Apache Oozie Essentials
Published book covering workflow scheduling and coordination for Hadoop ecosystems. A deep dive into building production data pipelines.
Background
In 2015, Apache Oozie was the primary workflow scheduler for Hadoop ecosystems, but documentation was scattered and incomplete. Engineers building data pipelines on HDFS, Hive, and Pig spent more time debugging XML workflow definitions than writing business logic. There was no single resource that covered Oozie from fundamentals through production operations.
The Book
Apache Oozie Essentials (Packt Publishing) fills that gap.

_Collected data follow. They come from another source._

Relaxed structures: SnMoS4

Sheets with different numbers of (100) layers were taken from layered SnMoS4, stacked as in the bulk. Indices refer to the conventional cell of the ordered crystal (Cm). Each sheet stands free in vacuum, and its atoms and in-plane lattice relaxed.

A sheet of SnMoS4 (Cm), 1 layer, relaxed in PBE+D3(BJ) (VASP):
6
Lattice="3.2966 0 0 0 6.2436 0 0 0 16.112" pbc="T T F"
S 0 1.861 6.501
S 1.648 5.38 6.53
Mo 0 0.033 8.07
Sn 1.648 3.176 8.07
S 0 1.861 9.639
S 1.648 5.38 9.61

A sheet of SnMoS4 (Cm), 2 layers, relaxed in PBE+D3(BJ) (VASP):
12
Lattice="3.3287 0 0 0 6.2192 0 0 0 21.7167" pbc="T T F"
S 0 1.791 6.42
S 1.664 5.374 6.517
Sn 1.664 3.123 7.909
Mo 0 0.026 8.096
S 0 1.898 9.564
S 1.664 5.346 9.567
S 1.664 0.837 12.173
S 0 4.318 12.19
Mo 1.664 5.217 13.7
Sn 0 2.121 13.774
S 1.664 0.811 15.302
S 0 4.356 15.254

It covers:
- Workflow fundamentals — actions, control flow, fork/join patterns, and parameterisation
- Coordinator jobs — time and data-triggered scheduling for recurring pipelines
- Bundle jobs — managing sets of coordinators as a single deployable unit
- Integration — Hive, Pig, Spark, Sqoop, and shell actions with real-world examples
- Production operations — monitoring, SLA alerting, retry strategies, and troubleshooting
The book was written while I was working with large-scale Hadoop deployments at Telstra and Nokia, drawing directly from production patterns and failure modes.
Legacy
While the Hadoop ecosystem has largely been superseded by cloud-native solutions (Databricks, Airflow, dbt), the book represents an earlier chapter of my platform engineering career — building reliable data pipelines at scale, long before “data engineering” was a common job title.